U.S. companies hired far fewer workers than expected in May and output in the manufacturing sector slowed to its lowest level since 2009, adding to concerns that the U.S. recovery is running out of steam.
Economists slashed their forecasts for Friday's payrolls report, considered the best barometer of the world's biggest economy, after private-sector job growth tumbled to just 38,000, its lowest level in eight months.
Wednesday's reports were the latest signals that economic growth remained sluggish in the second quarter after hitting a weak spot in the first months of the year.
It fits very neatly in with the puzzle we are putting together that speaks to another soft patch, said Peter Kenny, managing director at Knight Capital in Jersey City, New Jersey.
Factory growth around the world weakened last month, surveys from Europe to Asia showed, raising concerns that important export markets for U.S. companies are drying up.
The worse-than-expected U.S. slowdown could prompt the Federal Reserve to stick with its super-easy monetary policies for longer than previously thought.
It also fueled questions about whether the central bank might even embark on a third round of bond-buying to help prop up the economy, a move that would likely face opposition.
The Fed's current program of bond-buying, known as QE2, is set to expire at the end of June and has raised worries about whether the economy is strong enough to grow without it.
The end of QE2 will be to the U.S. economy what a lawnmower is to green shoots, said Douglas Borthwick, managing director at Faros Trading in Stamford, Connecticut.
The data sent Wall Street lower, with the broad S&P 500 down more than 1.5 percent in mid-afternoon trading.
The ADP report showed private payrolls fell from a downwardly revised 177,000 in April, well short of expectations for 175,000. It was the lowest level since September 2010.
Goldman Sachs and several other large financial institutions cut their estimates for Friday's non-farm payrolls figure in the wake of the ADP report.
A Reuters poll found payrolls likely increased by 150,000 in May, smaller than the 180,000 forecast before Wednesday's data.
MANUFACTURING EXPANSION SLOWS
The Institute for Supply Management (ISM) said its index of national factory activity fell to 53.5 in May from 60.4 the month before, missing economists' expectations for 57.7.
New orders, a barometer of demand ahead, fell to 51.0 from 61.7 in April, the lowest since June 2009.

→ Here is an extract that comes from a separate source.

Computed values

When Ba2Fe2N3 [Cmce] is calculated with r²SCAN, the average QTAIM atomic volume of Ba is 25.4 Å3, the average QTAIM atomic volume of Fe is 14.7 Å3 and the average QTAIM atomic volume of N is 15.8 Å3. We ran r2SCAN+rVV10 on HgUBr3 [R-3] and found that its average QTAIM atomic volume of Hg is 39.4 Å3, its average QTAIM atomic volume of U is 22.4 Å3 and its average QTAIM atomic volume of Br is 38.0 Å3. We ran r²SCAN on UPS [P4/nmm, tetragonal] and found that its average QTAIM atomic volume of U is 18.8 Å3, its average QTAIM atomic volume of P is 19.0 Å3 and its average QTAIM atomic volume of S is 22.2 Å3. When Mg3In2S6 [P3m1, trigonal] is calculated with r2SCAN+rVV10, the average QTAIM atomic volume of Mg is 6.3 Å3, the average QTAIM atomic volume of In is 16.8 Å3 and the average QTAIM atomic volume of S is 33.4 Å3. We ran r2SCAN+rVV10 on CrTa4Se4 [Pbam, orthorhombic] and found that its average QTAIM atomic volume of Cr is 12.2 Å3, its average QTAIM atomic volume of Ta is 15.3 Å3 and its average QTAIM atomic volume of Se is 31.7 Å3. When Ga2S3 [R-3m, rhombohedral] is calculated with r2SCAN+rVV10, the average QTAIM atomic volume of Ga is 10.6 Å3 and the average QTAIM atomic volume of S is 24.3 Å3. When MnRhPtCu [Pmmm] is calculated with r²SCAN, the average QTAIM atomic volume of Mn is 9.9 Å3, the average QTAIM atomic volume of Rh is 15.8 Å3, the average QTAIM atomic volume of Pt is 18.1 Å3 and the average QTAIM atomic volume of Cu is 10.8 Å3. When Sr3In3Al [C2/m] is calculated with r²SCAN, the average QTAIM atomic volume of Sr is 22.9 Å3, the average QTAIM atomic volume of In is 43.9 Å3 and the average QTAIM atomic volume of Al is 26.3 Å3. We ran r²SCAN on CaAu8Ga2 [C2/m, monoclinic] and found that its average QTAIM atomic volume of Ca is 12.6 Å3, its average QTAIM atomic volume of Au is 20.6 Å3 and its average QTAIM atomic volume of Ga is 12.4 Å3. We ran r²SCAN on Sc2CoGeSi [C2/m, monoclinic] and found that its average QTAIM atomic volume of Sc is 11.4 Å3, its average QTAIM atomic volume of Co is 15.7 Å3, its average QTAIM atomic volume of Ge is 26.1 Å3 and its average QTAIM atomic volume of Si is 17.5 Å3. When La2NiPd3Ge4 [P-4m2] is calculated with r²SCAN, the average QTAIM atomic volume of La is 21.5 Å3, the average QTAIM atomic volume of Ni is 15.3 Å3, the average QTAIM atomic volume of Pd is 20.1 Å3 and the average QTAIM atomic volume of Ge is 17.9 Å3. When LaYRhGe [Amm2, orthorhombic] is calculated with r²SCAN, the average QTAIM atomic volume of La is 23.7 Å3, the average QTAIM atomic volume of Y is 17.2 Å3, the average QTAIM atomic volume of Rh is 27.4 Å3 and the average QTAIM atomic volume of Ge is 27.6 Å3. When Ga2TeSeS [Cc] is calculated with r2SCAN+rVV10, the average QTAIM atomic volume of Ga is 15.0 Å3, the average QTAIM atomic volume of Te is 38.6 Å3, the average QTAIM atomic volume of Se is 34.8 Å3 and the average QTAIM atomic volume of S is 29.0 Å3. When HfTiNb4 [P-1, triclinic] is calculated with r²SCAN, the average QTAIM atomic volume of Hf is 17.6 Å3, the average QTAIM atomic volume of Ti is 13.1 Å3 and the average QTAIM atomic volume of Nb is 20.2 Å3. When CrGeOS [Imm2, orthorhombic] is calculated with r2SCAN+rVV10, the average QTAIM atomic volume of Cr is 10.4 Å3, the average QTAIM atomic volume of Ge is 20.5 Å3, the average QTAIM atomic volume of O is 13.9 Å3 and the average QTAIM atomic volume of S is 22.6 Å3. We ran r²SCAN on La2Mg3Rh2 [C2/m, monoclinic] and found that its average QTAIM atomic volume of La is 25.4 Å3, its average QTAIM atomic volume of Mg is 11.2 Å3 and its average QTAIM atomic volume of Rh is 38.1 Å3. We ran r2SCAN+rVV10 on K6AuCl5 [C2/m, monoclinic] and found that its average QTAIM atomic volume of K is 21.3 Å3, its average QTAIM atomic volume of Au is 48.4 Å3 and its average QTAIM atomic volume of Cl is 39.4 Å3. When HfTiF6 [R-3m, rhombohedral] is calculated with r2SCAN+U, the average QTAIM atomic volume of Hf is 9.8 Å3, the average QTAIM atomic volume of Ti is 11.1 Å3 and the average QTAIM atomic volume of F is 16.9 Å3. We ran r²SCAN on CaZn3Al2 [Cmcm, orthorhombic] and found that its average QTAIM atomic volume of Ca is 14.9 Å3, its average QTAIM atomic volume of Zn is 22.6 Å3 and its average QTAIM atomic volume of Al is 14.0 Å3. We ran r2SCAN+rVV10 on C12H12Ag2CoN8 [P-421c, tetragonal] and found that its average QTAIM atomic volume of Ag is 24.9 Å3, its average QTAIM atomic volume of Co is 12.3 Å3, its average QTAIM atomic volume of C is 10.6 Å3, its average QTAIM atomic volume of N is 13.7 Å3 and its average QTAIM atomic volume of H is 6.5 Å3. When Sb2O(SO4)2 [P41212, tetragonal] is calculated with r²SCAN, the average QTAIM atomic volume of Sb is 19.1 Å3, the average QTAIM atomic volume of S is 3.5 Å3 and the average QTAIM atomic volume of O is 15.7 Å3. When Zr3Ir2Zn [Pmma, orthorhombic] is calculated with r²SCAN, the average QTAIM atomic volume of Zr is 13.8 Å3, the average QTAIM atomic volume of Ir is 24.3 Å3 and the average QTAIM atomic volume of Zn is 18.3 Å3. We ran r²SCAN on AgAl [P4/nmm, tetragonal] and found that its average QTAIM atomic volume of Ag is 21.0 Å3 and its average QTAIM atomic volume of Al is 12.0 Å3. We ran r²SCAN on MgZn2Ga7 [Cmmm, orthorhombic] and found that its average QTAIM atomic volume of Mg is 6.0 Å3, its average QTAIM atomic volume of Zn is 17.6 Å3 and its average QTAIM atomic volume of Ga is 21.0 Å3.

Companies are managing inventories carefully according to consumer demand, and there did not appear to be a particular impact from supply chain disruptions after Japan's massive earthquake in March, said Bradley Holcomb, chair of the ISM Manufacturing Business Committee in Dallas, Texas.
The manufacturing sector had led the economy out of recession, helped by strength in demand from fast-growing emerging markets, but countries like China and India are trying to curb their acceleration. The export gauge of ISM fell to 55.0 from 62.0.
At the same time, General Motors Co and Ford Motor Co reported slightly lower U.S. vehicle sales in May as economic weakness and higher vehicle prices prompted consumers to delay major car purchases.
A separate snapshot of the jobs market showed the number of planned layoffs at U.S. firms rose modestly in May with the government and non-profit sectors making up a large portion of the cuts.
In a silver lining, borrowing by small U.S. businesses surged in April, data released by PayNet Inc showed. Small and medium-sized businesses are key to new hiring.
The housing market, which has lagged the recovery, continued to struggle as a report from an industry group showed applications for U.S. home mortgages fell last week, pulled lower by a decline in refinancing demand.
Home renovations, however, helped boost construction spending in April to its largest gain in six months, but the prior month's outlays were revised down sharply.